TOKYO -- Log exports from Canada to Japan have dropped in recent months despite a side deal to the Trans-Pacific Partnership designed to ensure stable supply, raising concerns of a possible first violation of the regional trade pact.
Shipments fell 77% on the year in the January-May period to 97,380 sq. meters, according to the Japan Lumber Importers' Association. No logs were shipped at all in April, and May's figure was just 5% of the level a year earlier.
Japan relies on other countries for over 60% of its wood products. Last year, 28% of its log imports came from Canada -- second only to 50% from the U.S. Imported logs are often used in plywood along with Japanese lumber, meaning increased shipments could help invigorate Japan's domestic wood industry as well.
"If imports from Canada stop, we could see a disruption in the use of Japanese lumber," said Atsuhiro Inoue, president of Japanese plywood maker Seihoku.
Japan's Ministry of Agriculture, Forestry and Fisheries is reviewing the situation. It could file a formal complaint with the Canadian government if it finds that Ottawa is refusing to issue export permits without a valid reason, which would be the first documented violation of the TPP.
As part of the 11-member version of TPP that took effect in December 2018, Japan agreed to lower tariffs on Canadian plywood. But because a surge in plywood shipments alone could stifle Japan's wood industry, Canada also agreed in a side letter to the TPP that it would grant export permits for logs on request. Usually, Canada only grants permits when there is a domestic surplus.
The recent plunge has been attributed to a decrease in Canadian production, caused by protracted strikes and other factors. Still, if the Canadian government does not permit requested log exports to Japan, that would be a breach of the TPP.

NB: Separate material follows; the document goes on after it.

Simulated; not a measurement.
{"formula": "Mg2FeSbO6", "space_group": "R3", "property": "magnetic ground state among collinear orders", "method": {"name": "r²SCAN+U (U = 2.5 eV on Fe)", "program": "dft", "known_error": "On oxides and halides with a U in our tests, it told rightly whether a magnet has a net moment or is an antiferromagnet in 158 of 184, missed measured ordered moments by 0.3 μB on average, and gave an order to 10 of 11 that really have none."}, "notes": ["The moments are spins alone, and a site's is that within a sphere whose radius is about 0.4 of its atom's shortest bond.", "A label such as O1 counts that element's sites, in the structure's order.", "The values with spin–orbit coupling rest on a further run, with no atom moved and the spins started along c. All the others leave it out.", "In our tests on oxides, the gap in r²SCAN with a U missed measured ones by 0.5 eV on average, and was about as often too wide as too narrow."], "caution": "Some of these results are doubtful; see the notes after them.", "structure": {"cell": {"a": 5.149, "c": 13.812}, "sites": [["Mg", "3a", 0, 0, 0], ["Mg", "3a", 0, 0, 0.4956], ["Fe", "3a", 0, 0, 0.2104], ["Sb", "3a", 0, 0, 0.7038], ["O", "9b", 0.0385, 0.3514, 0.7719], ["O", "9b", 0.042, 0.6814, 0.2741]], "relaxed_in": "r²SCAN+U (U = 2.5 eV on Fe)", "starting_structure": "a calculated one from the Alexandria database"}, "values": {"magnetic_order": "antiferromagnetic", "kind_of_order_is_decided_in_this_method": true, "net_moment_μB_per_formula_unit": 0.0, "site_moments_μB": {"Fe": [3.98, -3.98], "O1": [0.06, -0.06], "O2": [0.11, -0.11]}, "with_spin_orbit": {"sizes_of_spin_moments_μB": {"Fe": 3.98}}, "without_it_on_the_same_k_points": {"sizes_of_spin_moments_μB": {"Fe": 3.98}}, "list_of_orders": [{"order": "the ground state's order (spins opposed in 2/3 of the Fe–Fe pairs at 5.15 Å and 2/3 at 5.48 Å)", "energy_meV_per_magnetic_atom": -6.5}, {"order": "spins opposed in none of the Fe–Fe pairs at 5.15 Å and all at 5.48 Å", "energy_meV_per_magnetic_atom": -6.2}, {"order": "spins opposed in 2/3 of the Fe–Fe pairs at 5.15 Å and 1/3 at 5.48 Å", "energy_meV_per_magnetic_atom": -4.2}, {"order": "parallel spins", "energy_meV_per_magnetic_atom": 0}]}, "ground_state": {"method": "r²SCAN+U", "program": "dft", "energy_above_hull_meV_per_atom": 16}, "notes_on_the_results": {"notes": ["By their coarse meshes of k-points, the list's energies can be several meV off.", "Spins are opposed in 2/3 of the Fe–Fe pairs at 5.15 Å and in 2/3 at 5.48 Å. The spins form alternating (012) layers, 3.7 Å apart.", "This is the lowest state found from five collinear starts. The list's distances and energies, per Fe, are from rougher runs with fewer k-points, on the structure relaxed from parallel spins. With the full k-points, and relaxed only where that promised a gain, this state lies 6.5 meV per Fe below parallel spins. The list leaves out the state without moments, which lies at +3013."]}}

Refusals could impact Canadian businesses as well, since exported logs tend to sell for more and help their bottom line. Mosaic Foreign Management curtailed harvesting operations in November 2019, and is currently operating at reduced capacity.
For now, Japanese trading houses and lumber companies are buying more American logs to fill the gap. But Canadian logs are considered better quality than those from the U.S., and industry insiders say finding a good alternative will not be easy.
In addition to the TPP, Japan has signed comprehensive trade deals with the European Union and the U.S. in recent years. "We could see more cases where countries do not stick to the terms of these agreements," said a Japanese government source who had been involved in TPP negotiations.